### ABOUT THIS TASK
Look below for the line holding "Q: What does HSE06@PBE" and the line holding "Task: estimate the DFT (PBE) result for CoAl2". Transcribe exactly those lines and all lines between them, nothing more.

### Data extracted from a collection
Computed values

Formula & Symmetry & System & Method & D(E) averaged from about 0.2 eV below to about 0.2 eV above E_F [states/eV per atom] \\
\hline
Nb2W2Mo & No. 12 & (100)-oriented surface, 19.4 Å thick & DFT-PBEsol & 0.577 \\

1. Ta₄NbBi (space group Amm2): DFT-HSE06 calculated band gap 0.00 eV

Calculated properties

Y3Mg3PdPtCu [P-6]; DFT (r2SCAN); free-carrier plasma energy without interband screening 3.61 eV; minimum Drude plasma frequency over polarization directions 2.83 eV; energy of the lowest-lying plasmon 11.89 eV; plasmonic quality factor −ε<sub>1</sub>/ε<sub>2</sub> at 633 nm 0.53; solar absorptance of an opaque sample 35 %; luminous transmittance T<sub>lum</sub> for a 10 nm thin film 30 %
Al<sub>7</sub>In<sub>6</sub> [R-3m]; DFT (r2SCAN); free-carrier plasma energy without interband screening 9.00 eV; minimum Drude plasma frequency over polarization directions 8.76 eV; energy of the lowest-lying plasmon 12.66 eV; plasmonic quality factor −ε<sub>1</sub>/ε<sub>2</sub> at 633 nm 3.8; solar absorptance of an opaque sample 7 %; luminous transmittance T<sub>lum</sub> for a 10 nm thin film 11 %
ordered CuGa<sub>1.5</sub>Al<sub>0.5</sub> [P-4m2]; DFT (r2SCAN); free-carrier plasma energy without interband screening 8.34 eV; minimum Drude plasma frequency over polarization directions 8.12 eV; energy of the lowest-lying plasmon 14.76 eV; solar absorptance of an opaque sample 24 %; luminous transmittance T<sub>lum</sub> for a 10 nm thin film 16 %; width of the hyperbolic region 0.00 eV
Au2InSb [Amm2]; DFT (r2SCAN); free-carrier plasma energy without interband screening 7.35 eV; minimum Drude plasma frequency over polarization directions 6.38 eV; energy of the lowest-lying plasmon 11.01 eV; plasmonic quality factor −ε<sub>1</sub>/ε<sub>2</sub> at 633 nm 1.3; solar absorptance of an opaque sample 22 %; luminous transmittance T<sub>lum</sub> for a 10 nm thin film 19 %
Ir<sub>2</sub>SrSb<sub>2</sub> [C2/m]; DFT (r2SCAN); free-carrier plasma energy without interband screening 3.77 eV; minimum Drude plasma frequency over polarization directions 3.07 eV; energy of the lowest-lying plasmon 15.74 eV; solar absorptance of an opaque sample 54 %; luminous transmittance T<sub>lum</sub> for a 10 nm thin film 29 %; width of the hyperbolic region 0.00 eV
Zn<sub>3</sub>Ag<sub>2</sub>Sc<sub>3</sub> [P-62m]; DFT (r2SCAN); free-carrier plasma energy without interband screening 4.13 eV; minimum Drude plasma frequency over polarization directions 2.91 eV; energy of the lowest-lying plasmon 12.24 eV; plasmonic quality factor −ε<sub>1</sub>/ε<sub>2</sub> at 633 nm 0.49; solar absorptance of an opaque sample 36 %; luminous transmittance T<sub>lum</sub> for a 10 nm thin film 33 %
Mo3CrB4 [Amm2]; DFT (r2SCAN); free-carrier plasma energy without interband screening 4.36 eV; minimum Drude plasma frequency over polarization directions 4.14 eV; plasmonic quality factor −ε<sub>1</sub>/ε<sub>2</sub> at 633 nm 0.14; solar absorptance of an opaque sample 38 %; luminous transmittance T<sub>lum</sub> for a 10 nm thin film 21 %; width of the hyperbolic region 0.00 eV
Zr<sub>3</sub>Mg [Pmmn]; DFT (r2SCAN); free-carrier plasma energy without interband screening 2.25 eV; minimum Drude plasma frequency over polarization directions 2.12 eV; energy of the lowest-lying plasmon 15.00 eV; plasmonic quality factor −ε<sub>1</sub>/ε<sub>2</sub> at 633 nm 0.07; solar absorptance of an opaque sample 38 %; luminous transmittance T<sub>lum</sub> for a 10 nm thin film 19 %
SnLa<sub>2</sub>SrN [P4/mmm]; r2SCAN+rVV10; free-carrier plasma energy without interband screening 3.23 eV; minimum Drude plasma frequency over polarization directions 2.99 eV; energy of the lowest-lying plasmon 11.23 eV; solar absorptance of an opaque sample 58 %; luminous transmittance T<sub>lum</sub> for a 10 nm thin film 36 %; width of the hyperbolic region 0.00 eV
IrCr<sub>3</sub>Nb<sub>2</sub> [P6<sub>3</sub>/mmc]; DFT (r2SCAN); free-carrier plasma energy without interband screening 1.60 eV; energy of the lowest-lying plasmon 10.20 eV; solar absorptance of an opaque sample 37 %; luminous transmittance T<sub>lum</sub> for a 10 nm thin film 14 %; width of the hyperbolic region 0.00 eV; average interband contribution to Im(ε) in the 800–2500 nm range 61
Y3Mg3Pt2Cu [P-62m]; DFT (r2SCAN); free-carrier plasma energy without interband screening 3.79 eV; minimum Drude plasma frequency over polarization directions 2.99 eV; plasmonic quality factor −ε<sub>1</sub>/ε<sub>2</sub> at 633 nm 0.36; solar absorptance of an opaque sample 35 %; luminous transmittance T<sub>lum</sub> for a 10 nm thin film 27 %; average interband contribution to Im(ε) in the 800–2500 nm range 41
LaAu2GaAl [P4/nmm]; DFT (r2SCAN); free-carrier plasma energy without interband screening 4.88 eV; minimum Drude plasma frequency over polarization directions 3.24 eV; energy of the lowest-lying plasmon 11.86 eV; plasmonic quality factor −ε<sub>1</sub>/ε<sub>2</sub> at 633 nm 0.39; solar absorptance of an opaque sample 37 %; luminous transmittance T<sub>lum</sub> for a 10 nm thin film 30 %
Cu<sub>2</sub>MgSr<sub>2</sub> [Immm]; DFT (r2SCAN); free-carrier plasma energy without interband screening 4.34 eV; minimum Drude plasma frequency over polarization directions 3.33 eV; energy of the lowest-lying plasmon 8.56 eV; plasmonic quality factor −ε<sub>1</sub>/ε<sub>2</sub> at 633 nm 1.2; solar absorptance of an opaque sample 30 %; luminous transmittance T<sub>lum</sub> for a 10 nm thin film 45 %
TiRuP [Pnma]; DFT (r2SCAN); free-carrier plasma energy without interband screening 2.68 eV; minimum Drude plasma frequency over polarization directions 2.44 eV; energy of the lowest-lying plasmon 7.70 eV; solar absorptance of an opaque sample 45 %; luminous transmittance T<sub>lum</sub> for a 10 nm thin film 18 %; width of the hyperbolic region 0.00 eV
InSc<sub>2</sub>P [R-3m]; DFT (r2SCAN); free-carrier plasma energy without interband screening 4.01 eV; minimum Drude plasma frequency over polarization directions 3.13 eV; energy of the lowest-lying plasmon 15.07 eV; solar absorptance of an opaque sample 51 %; luminous transmittance T<sub>lum</sub> for a 10 nm thin film 27 %; width of the hyperbolic region 0.00 eV
Ga<sub>3</sub>AgPt<sub>4</sub>Y<sub>2</sub> [P-4m2]; DFT (r2SCAN); free-carrier plasma energy without interband screening 4.23 eV; minimum Drude plasma frequency over polarization directions 3.95 eV; energy of the lowest-lying plasmon 13.54 eV; plasmonic quality factor −ε<sub>1</sub>/ε<sub>2</sub> at 633 nm 0.47; solar absorptance of an opaque sample 38 %; luminous transmittance T<sub>lum</sub> for a 10 nm thin film 38 %
Zn<sub>2</sub>Rh<sub>7</sub>Ca<sub>3</sub> [R-3m]; DFT (r2SCAN); free-carrier plasma energy without interband screening 3.26 eV; minimum Drude plasma frequency over polarization directions 1.81 eV; energy of the lowest-lying plasmon 9.75 eV; plasmonic quality factor −ε<sub>1</sub>/ε<sub>2</sub> at 633 nm 0.57; solar absorptance of an opaque sample 31 %; luminous transmittance T<sub>lum</sub> for a 10 nm thin film 20 %
ordered PdIn<sub>0.2</sub>Al<sub>0.8</sub> [P4/mmm]; DFT (r2SCAN); free-carrier plasma energy without interband screening 7.50 eV; minimum Drude plasma frequency over polarization directions 6.68 eV; energy of the lowest-lying plasmon 17.10 eV; plasmonic quality factor −ε<sub>1</sub>/ε<sub>2</sub> at 633 nm 2.4; solar absorptance of an opaque sample 28 %; luminous transmittance T<sub>lum</sub> for a 10 nm thin film 59 %
Cu2Ag3Zn4 [C2/m]; DFT (r2SCAN); free-carrier plasma energy without interband screening 7.61 eV; minimum Drude plasma frequency over polarization directions 6.75 eV; energy of the lowest-lying plasmon 10.02 eV; plasmonic quality factor −ε<sub>1</sub>/ε<sub>2</sub> at 633 nm 2.9; solar absorptance of an opaque sample 19 %; luminous transmittance T<sub>lum</sub> for a 10 nm thin film 44 %
Pt<sub>5</sub>Sc<sub>4</sub> [P6<sub>3</sub>/mcm]; DFT (r2SCAN); free-carrier plasma energy without interband screening 3.34 eV; minimum Drude plasma frequency over polarization directions 3.24 eV; energy of the lowest-lying plasmon 12.02 eV; plasmonic quality factor −ε<sub>1</sub>/ε<sub>2</sub> at 633 nm 0.21; solar absorptance of an opaque sample 41 %; luminous transmittance T<sub>lum</sub> for a 10 nm thin film 22 %
Ca2Cu3AuGa4 [P-4m2]; DFT (r2SCAN); free-carrier plasma energy without interband screening 5.91 eV; minimum Drude plasma frequency over polarization directions 4.44 eV; energy of the lowest-lying plasmon 12.43 eV; plasmonic quality factor −ε<sub>1</sub>/ε<sub>2</sub> at 633 nm 1.2; solar absorptance of an opaque sample 25 %; luminous transmittance T<sub>lum</sub> for a 10 nm thin film 32 %
Heusler Co2ZrSn [Fm-3m]; DFT (r2SCAN); free-carrier plasma energy without interband screening 3.18 eV; energy of the lowest-lying plasmon 17.40 eV; solar absorptance of an opaque sample 54 %; luminous transmittance T<sub>lum</sub> for a 10 nm thin film 19 %; average interband contribution to Im(ε) in the 800–2500 nm range 8.3
SmNi2Ge2 [I4/mmm]; DFT (r2SCAN); free-carrier plasma energy without interband screening 4.88 eV; minimum Drude plasma frequency over polarization directions 4.42 eV; energy of the lowest-lying plasmon 15.82 eV; solar absorptance of an opaque sample 46 %; luminous transmittance T<sub>lum</sub> for a 10 nm thin film 41 %; width of the hyperbolic region 0.00 eV
AuPdSr<sub>2</sub>P<sub>2</sub> [P-6m2]; DFT (r2SCAN); free-carrier plasma energy without interband screening 3.80 eV; minimum Drude plasma frequency over polarization directions 0.20 eV; energy of the lowest-lying plasmon 1.70 eV; extent of the optically clear region above the plasmon energy 0.00 eV; solar absorptance of an opaque sample 57 %; luminous transmittance T<sub>lum</sub> for a 10 nm thin film 41 %
La8As3Te4S [R-3m]; r2SCAN+rVV10; free-carrier plasma energy without interband screening 2.97 eV; minimum Drude plasma frequency over polarization directions 2.47 eV; energy of the lowest-lying plasmon 1.55 eV; extent of the optically clear region above the plasmon energy 0.00 eV; solar absorptance of an opaque sample 61 %; luminous transmittance T<sub>lum</sub> for a 10 nm thin film 67 %
La3Rh4Sn13 [Pm-3n]; DFT (r2SCAN); free-carrier plasma energy without interband screening 1.88 eV; energy of the lowest-lying plasmon 14.15 eV; solar absorptance of an opaque sample 40 %; luminous transmittance T<sub>lum</sub> for a 10 nm thin film 16 %; average interband contribution to Im(ε) in the 800–2500 nm range 45
AgSr<sub>3</sub>N [Pm-3m]; r2SCAN+rVV10; free-carrier plasma energy without interband screening 3.32 eV; energy of the lowest-lying plasmon 4.35 eV; extent of the optically clear region above the plasmon energy 0.00 eV; solar absorptance of an opaque sample 56 %; luminous transmittance T<sub>lum</sub> for a 10 nm thin film 64 %; average interband contribution to Im(ε) in the 800–2500 nm range 7.9
Ca<sub>4</sub>SbTe<sub>3</sub> [Pm-3m]; r2SCAN+rVV10; free-carrier plasma energy without interband screening 2.22 eV; energy of the lowest-lying plasmon 1.17 eV; extent of the optically clear region above the plasmon energy 0.00 eV; solar absorptance of an opaque sample 76 %; luminous transmittance T<sub>lum</sub> for a 10 nm thin film 89 %; average interband contribution to Im(ε) in the 800–2500 nm range 5.4
Al<sub>2</sub>GaZnLa [I-4m2]; DFT (r2SCAN); free-carrier plasma energy without interband screening 3.63 eV; minimum Drude plasma frequency over polarization directions 2.70 eV; energy of the lowest-lying plasmon 13.30 eV; solar absorptance of an opaque sample 37 %; luminous transmittance T<sub>lum</sub> for a 10 nm thin film 16 %; width of the hyperbolic region 0.00 eV
Rh<sub>3</sub>CeB<sub>2</sub> [P6/mmm]; DFT (r2SCAN); free-carrier plasma energy without interband screening 4.32 eV; minimum Drude plasma frequency over polarization directions 2.70 eV; energy of the lowest-lying plasmon 13.09 eV; plasmonic quality factor −ε<sub>1</sub>/ε<sub>2</sub> at 633 nm 0.06; solar absorptance of an opaque sample 43 %; luminous transmittance T<sub>lum</sub> for a 10 nm thin film 26 %
Ga<sub>3</sub>Zn<sub>3</sub>Pd<sub>2</sub>Rh [P-62m]; DFT (r2SCAN); free-carrier plasma energy without interband screening 5.71 eV; minimum Drude plasma frequency over polarization directions 4.89 eV; energy of the lowest-lying plasmon 15.01 eV; plasmonic quality factor −ε<sub>1</sub>/ε<sub>2</sub> at 633 nm 0.26; solar absorptance of an opaque sample 34 %; luminous transmittance T<sub>lum</sub> for a 10 nm thin film 28 %
Sn<sub>2</sub>Cu<sub>2</sub>HfSc [P3m1]; DFT (r2SCAN); free-carrier plasma energy without interband screening 2.92 eV; minimum Drude plasma frequency over polarization directions 2.74 eV; energy of the lowest-lying plasmon 14.11 eV; solar absorptance of an opaque sample 50 %; luminous transmittance T<sub>lum</sub> for a 10 nm thin film 23 %; width of the hyperbolic region 0.00 eV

Computed values

| crystal | symmetry | system | functional | remark | result |
|---|---|---|---|---|---|
| SnGe | #164 | external pressure of 1 GPa | optB88-vdW | - | density of states within about 0.2 eV of the Fermi level 0.226 states/eV per atom; mean Fermi velocity 4.120 10⁵ m/s |
| Mo3Cu | Pm-3n | - | mBEEF | doubtful: the average over energy may be far from the value at the Fermi level itself, and can even change the other way | density of states within about 0.2 eV of the Fermi level 0.696 states/eV per atom |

Simulation summary

[r²SCAN+rVV10] I4/mmm NbGa3(101) on P6222 NbSi2(10-11): work of separation = 3.05 J/m², shortest distance across = 2.36 Å, contact potential = -0.04 eV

Q: What does HSE06@PBE give for NaPSe2 (C2/m, no. 12)?
A: The calculated width of the largest electronic gap close to EF is 1.142 eV and the calculated HOMO-LUMO gap is 1.142 eV.

Task: estimate the PET-OMat-S+D3(BJ) (machine-learned potential) result for Sb substituting for Sn (site 1 of 3) in TiSn3S3Se5 (P3m1) (1 in 9).
Answer: ΔE_sub 0.87 eV

Q: What does DFT (PBEsol) give for ThWB4 (010) (Cmmm, no. 65) (slab thickness = 14.4 Å)?
A: The near-Fermi-level density of states (DOS, window half-width ≈ 0.2 eV) is 0.364 states/eV per atom.

Task: estimate the DFT (PBEsol) result for nitrogen at the carbon position in ScCrC2 (P63/mmc, no. 194) (substitution level 1/16).
Answer: ΔE_sub -0.50 eV

Task: estimate the DFT (PBE) result for CoAl2 (001) (I4/mmm, no. 139) (slab thickness = 12.4 Å).
Answer: near-Fermi-level density of states (DOS, window half-width ≈ 0.2 eV) 0.782 states/eV per atom

Task: estimate the r2SCAN meta-GGA result for silver chromium disulfide (11-20) (R3m, no. 160) (slab thickness = 3.5 Å).
Answer: highest spin moment of any atom 3.108 μB

Q: What does MACE-MPA-0 (machine-learned potential) give for a neutral vacant tin site in LiLaSnP2 (Pmmm, no. 47) (30-atom cell, μi = μi(pure element))?
A: The formation energy is -0.39 eV.

Q: What does r2SCAN meta-GGA give for MoAl5 (10-10) (P6322, no. 182) (slab thickness = 4.3 Å)?
A: The work function φ is 4.48 eV.

Task: estimate the PET-MAD-S 1.6 (machine-learned potential) result for Ru2CSi (P21, no. 4).
Answer: formation energy from the elements 0.08 eV atom⁻¹

Task: estimate the PBEsol+D3 result for beryllium sulfate (I-4, no. 82).
Answer: calculated width of the largest electronic gap close to EF 7.023 eV and calculated HOMO-LUMO gap 7.023 eV

Task: estimate the DFT (PBE) result for a neutral In vacancy (site 3 of 4) in In4GaAlN6 (P3m1) (36-atom cell, from the pure elements) (remark: doubtful: it includes the strain energy of another functional's geometry).
Answer: formation energy 5.39 eV

Task: estimate the r2SCAN+rVV10 result for a 2D form of MnCrAl2O4Cl4 (Fmm2, no. 42) (2 layers thick) (remark: doubtful).
Answer: ionisation energy 6.60 eV

Task: estimate the DFT-LDA result for tungsten at the indium position (site 1 of 3) in ordered In1.5Al0.5O3 (R3, no. 146) (substitution level 1/12).
Answer: unit-cell edge length a 5.307 Å, lattice constant c 13.82 Å, avg. dopant–NN distance (6 neighbors) 2.062 Å and lattice volume change on a per-atom basis -0.273 %

Task: estimate the DFT-LDA result for a neutral F interstitial in 2H-WSe2 (P63/mmc) (under +2.4% of biaxial strain in the (0001) plane, 24-atom cell).
Answer: calculated width of the largest electronic gap close to EF 0.650 eV and calculated HOMO-LUMO gap 0.000 eV
Measurements on undoped WSe2 (2H, P63/mmc) find a band gap of 1.2 eV.

Task: estimate the DFT (PBE) result for Li2Sn5 (100) (P4/mbm, no. 127) (slab thickness = 15.3 Å).
Answer: work function φ 3.57 eV

Task: estimate the DFT (PBEsol) result for tungsten at the niobium position in TiNbGe2Si2 (C2, no. 5) (x_W = 25%).
Answer: unit-cell edge length a 4.848 Å, cell length b 8.410 Å, lattice constant c 4.961 Å, avg. dopant–NN distance (10 neighbors) 2.709 Å and lattice volume change on a per-atom basis -0.876 %

Q: What does PBE+D3(BJ) give for a 2D form of InTaS2Se2 (Pm, no. 6) (2 layers thick)?
A: The cleavage energy Ecl is 0.40 J/m2.

Q: What does PBE+D3(BJ) give for a 2D form of ordered PtSe1.5Te0.5 (P3m1, no. 156) (2 layers thick)?
A: The cleavage energy Ecl is 0.81 J/m2.

Task: estimate the r2SCAN meta-GGA result for neutral tin on the germanium site (site 2 of 5) in SnGe5 (P3m1, no. 156) (24-atom host supercell, Ge-rich regime).
Answer: formation energy -0.11 eV

Task: estimate the DFT (PBEsol) result for Ta2Nb2As4Sb3P (Cm, no. 8).
Answer: P–neighbour distance averaged over the 6 closest atoms 2.701 Å and Sb–neighbour distance averaged over the 6 closest atoms 2.848 Å

Q: What does DFT (PBEsol) give for neutral ruthenium on the lutetium site in LuRu2Si2 (I4/mmm, no. 139) (25 atoms/cell)?
A: The near-Fermi-level density of states (DOS, window half-width ≈ 0.4 eV) is 0.522 states/eV per atom.

Task: estimate the DFT-LDA result for a neutral vacant molybdenum site in TaMoSSe3 (P3m1, no. 156) (24 atoms/cell).
Answer: near-Fermi-level density of states (DOS, window half-width ≈ 0.4 eV) 0.687 states/eV per atom

Task: estimate the RPBE result for a sheet of alpha-GeSe (Pnma) (3 layers).
Answer: ionisation energy 4.62 eV
Experiment gives GeSe (orthorhombic (GeS-type, Pnma)) an ionisation energy of 5.47 eV (photoemission).

Q: What does SevenNet-l3i5 (machine-learned potential) give for a neutral H interstitial in rock-salt ZrN (Fm-3m) (32-atom cell, Zr-rich)?
A: The formation energy is 1.24 eV.

Task: estimate the r2SCAN meta-GGA result for ZrTi2N3 (10-10) (P-3m1, no. 164) (slab thickness = 5.3 Å) (remark: doubtful: the average over energy may be far from the value at the Fermi level itself, and can even change the other way).
Answer: near-Fermi-level density of states (DOS, window half-width ≈ 0.2 eV) 0.395 states/eV per atom

Q: What does HSE03 give for a (001)-cut slab of scandium nitride (about 14 Å thick, with indium in place of the outermost scandium) (remark: doubtful: the step to a band edge, which was taken from another method's bands, may not hold here)?
A: The calculated energy band gap is 0.96 eV.

Q: What does DFT (PBEsol) give for ordered In0.5Al0.5Sb (11-20) (R3m, no. 160) (slab thickness = 4.5 Å)?
A: The ionisation energy is 4.99 eV.

Q: What does SevenNet-l3i5 (machine-learned potential) give for Mg3CdZn4O8 (R-3m, no. 166)?
A: The G_Hill is 55.07 GPa, the Hill-averaged Young's modulus is 148.2 GPa, the elastic stiffness coefficient c11 is 250.6 GPa, the elastic stiffness coefficient c12 is 125.5 GPa, the elastic stiffness coefficient c13 is 106.5 GPa and the elastic stiffness coefficient c33 is 257.6 GPa.

Q: What does DFT (PBE) give for NbTa2O6 (P-3m1, no. 164)?
A: The atomic volume is 10.4 A^3/atom.

Task: estimate the PW91 result for ordered CdS0.5Se0.5 (11-20) (R-3m, no. 166) (slab thickness = 4.0 Å).
Answer: surface formation energy 0.40 J/m2

Task: estimate the AM05 result for TiPdSi2 (010) (Pmc21, no. 26) (slab thickness = 9.5 Å) (remark: doubtful: it includes the strain energy of another functional's geometry).
Answer: surface formation energy 1.61 J/m2

Q: What does DFT-LDA give for ordered GeS0.5Te0.5 (P21/m, no. 11)?
A: The atomic volume is 22.7 A^3/atom.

### WORKED SOLUTION
Q: What does HSE06@PBE give for NaPSe2 (C2/m, no. 12)?
A: The calculated width of the largest electronic gap close to EF is 1.142 eV and the calculated HOMO-LUMO gap is 1.142 eV.

Task: estimate the PET-OMat-S+D3(BJ) (machine-learned potential) result for Sb substituting for Sn (site 1 of 3) in TiSn3S3Se5 (P3m1) (1 in 9).
Answer: ΔE_sub 0.87 eV

Q: What does DFT (PBEsol) give for ThWB4 (010) (Cmmm, no. 65) (slab thickness = 14.4 Å)?
A: The near-Fermi-level density of states (DOS, window half-width ≈ 0.2 eV) is 0.364 states/eV per atom.

Task: estimate the DFT (PBEsol) result for nitrogen at the carbon position in ScCrC2 (P63/mmc, no. 194) (substitution level 1/16).
Answer: ΔE_sub -0.50 eV

Task: estimate the DFT (PBE) result for CoAl2 (001) (I4/mmm, no. 139) (slab thickness = 12.4 Å).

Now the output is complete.